CachedNode[r6, strategy=modification_time, parquet=True, source=let-126580202190208]
  _c9160aa7a9f22006e1547fa8f80d1b91(title) binary

Complete Example Code

Code
import xorq as xo
import xorq.expr.datatypes as dt

from sklearn.feature_extraction.text import TfidfVectorizer
from sklearn.metrics import mean_absolute_error
from xorq.caching import ParquetStorage
from xorq.common.utils.defer_utils import deferred_read_parquet
from xorq.common.utils.import_utils import import_python
from xorq.expr.ml import (
    deferred_fit_transform_series_sklearn,
    train_test_splits,
)

# Import the helper modules we used in Part 1
m = import_python(xo.options.pins.get_path("hackernews_lib"))
o = import_python(xo.options.pins.get_path("openai_lib"))
transform_col = "title"
transformed_col = f"{transform_col}_transformed"

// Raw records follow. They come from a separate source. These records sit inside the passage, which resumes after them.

Calculated properties

## Al/Ir-terminated IrAl(110) with adsorbed PH3
rev-vdW-DF2 results
nearest-neighbour P_ads–Ir_surf distance: 2.26 Å
d(P–H) in the adsorbate: 1.42 Å

## adsorbed PF2 on Ir(111)
rev-vdW-DF2 results
nearest-neighbour P_ads–Ir_surf distance: 2.23 Å
d(F–P) in the adsorbate: 1.59 Å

# Create a deferred TF-IDF transformer
deferred_fit_transform_tfidf = deferred_fit_transform_series_sklearn(
    col=transform_col,
    cls=TfidfVectorizer,
    return_type=dt.Array(dt.float64),
)
con = xo.connect()
storage = ParquetStorage(source=con)

# Define the input dataset name
name = "hn-fetcher-input-large"

# Load the data
raw_expr = (
    deferred_read_parquet(
        con,
        xo.options.pins.get_path(name),
        name,
    )
    .pipe(m.do_hackernews_fetcher_udxf)
)

# Process the data as we did in Part 1
processed_expr = (
    raw_expr
    .filter(xo._.text.notnull())
    .pipe(o.do_hackernews_sentiment_udxf, con=con)
    .cache(storage=ParquetStorage(con))
    .filter(~xo._.sentiment.contains("ERROR"))
    .mutate(
        sentiment_int=xo._.sentiment.cases(
            {"POSITIVE": 2, "NEUTRAL": 1, "NEGATIVE": 0}.items()
        ).cast(int)
    )
)
(train_expr, test_expr) = processed_expr.pipe(
    train_test_splits,
    unique_key="id",
    test_sizes=(0.6, 0.4),
    random_seed=42,
)
(deferred_tfidf_model, tfidf_udaf, deferred_tfidf_transform) = (
    deferred_fit_transform_tfidf(
        train_expr,
        storage=storage,
    )
)
train_tfidf_transformed = train_expr.mutate(
    **{transformed_col: deferred_tfidf_transform.on_expr}
)
test_tfidf_transformed = test_expr.mutate(
    **{transformed_col: deferred_tfidf_transform.on_expr}
)
train_transformed = train_tfidf_transformed.execute()
print(f"Number of training samples: {len(train_transformed)}")
print(f"Original title example: {train_transformed['title'].iloc[0]}")
print(f"Vector dimensions: {len(train_transformed[transformed_col].iloc[0])}")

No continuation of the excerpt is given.